Boris Johnson hailed the agreement, and tweeted: “I wholeheartedly welcome today’s political agreement between the UK and Spain on Gibraltar’s future relationship with the EU.
“The UK has always been, and will remain, totally committed to the protection of the interests of Gibraltar and its British sovereignty.”
If a deal had not been struck in time, tens of thousands of Spaniards and Gibraltarians who cross every day would have been forced to go through checks and passport stamping.
Ms González Laya warned failure to reach a deal with the UK over Gibraltar would have “consolidated” the separation of British territory and its citizens from the rest of Spain.
Recalling a historic decision made by the Franco regime more than 50 years ago, she said: “No one doubts today that the closure of the Gate in 1967 was negative for our long-term interests.
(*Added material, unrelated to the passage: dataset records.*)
Computed values

When NaBeSb (P6$_{3}$/mmc) (-1.6% equibiaxial strain in (0001)) is calculated with PBEsol, the lattice strain perpendicular to the (0001) planes is 0.788 %.

We ran PBE+U on Y$_{4}$Hf$_{3}$MnO$_{14}$ (R$\bar{3}$m) and found that its calculated k-mesh bandgap (can be wider than the actual bandgap, values under 0.1 eV given as 0) is 1.95 eV.

We ran HSE06@PBE on PbCl$_{2}$ (P4$_{2}$/mnm) and found that its calculated smallest direct gap is 3.957 eV. In the lab, PbCl2 (orthorhombic, Pnma) shows a band gap of 4.86 eV (5 K, from n=1 and n=2 excitons, assumed hydrogenic, exciton series).

We ran MS2 on alpha-GeSe (Pnma) (-1.5% uniaxial strain parallel to [001]) and found that its CBM effective mass is 0.23 m0.

We ran HSEsol on a freestanding sheet of NiO$_{8}$I$_{2}$ and found that its calculated E$_{gap}$ is 2.93 eV.

We ran PBEsol on Ga$_{2}$Al$_{2}$SbAs$_{3}$ (Amm2) (+1.5% uniaxial strain parallel to [010]) and found that its strain energy E$_{s}$ is 1.651 meV per atom and its uniaxial stress (+ tensile, − compressive) is 1.448 GPa.

When MgMn$_{2}$Se$_{4}$ (Fd$\bar{3}$m) is calculated with LDA (remark: doubtful), the DOS within ~0.4 eV of E$_{F}$ is 0.820 states/eV per atom and the spin polarization near the Fermi level is -69.49 %.

We ran PBE on CdHfO$_{3}$ (R32) and found that its calculated E$_{gap}$ is 2.25 eV.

Computed values

Compound & Space group & Case & measured & Theory & Remark & Result \\
\hline
Rh2PtIn & I4/mmm & - & - & r2SCAN+SOC & doubtful: it includes the strain energy of another functional's geometry & formation energy per atom -0.3 eV atom⁻¹ \\
La2O3 & C2/m & under -1% of biaxial strain in the (11-20) plane & unstrained La2O3 (P-3m1): band gap = 5.5 eV (optical edge) & vdW-DF-C09 & - & calculated largest spacing between adjacent energy levels near the Fermi level 3.731 eV; calculated E$_{LUMO}$ − E$_{HOMO}$ 3.731 eV \\
triclinic Pd$_{2}$LaMg$_{10}$ & P$\bar{1}$ & neutral Mg monovacancy (10-fold site), vs. pure elements, 26 atoms/cell & - & GGA-PBEsol & doubtful: it relaxed to a cell whose proportions differ from the given one's by over 8% & formation energy 0.9 eV \\
Fe2Si & P-3m1 & Mo substituting for Fe (next to 2 Fe and 6 Si), 1 in 24 & - & GGA-PBEsol & - & N(E) within ~0.4 eV of E$_{F}$ 0.733 states/eV per atom; near-E$_{F}$ spin polarization 13.07 %; total spin magnetic moment of the cell 24.73 μ_B; largest atomic spin magnetic moment 2.503 μ_B \\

“Today it would be much more so. If what is intended is another 300 years of demands that are ignored, a no deal would have contributed greatly to this result,”
She warned economy of the Spanish area of Campo de Gibraltar would have been “seriously damaged” in the event of a no-deal outcome as 15 percent of the GDP of the adjacent region “depends on Gibraltar whether we like it or not”.
The Foreign Minister also warned Spain “would have lost its ability to influence and control this territory for at least one generation” without a deal in place with Britain over the Rock.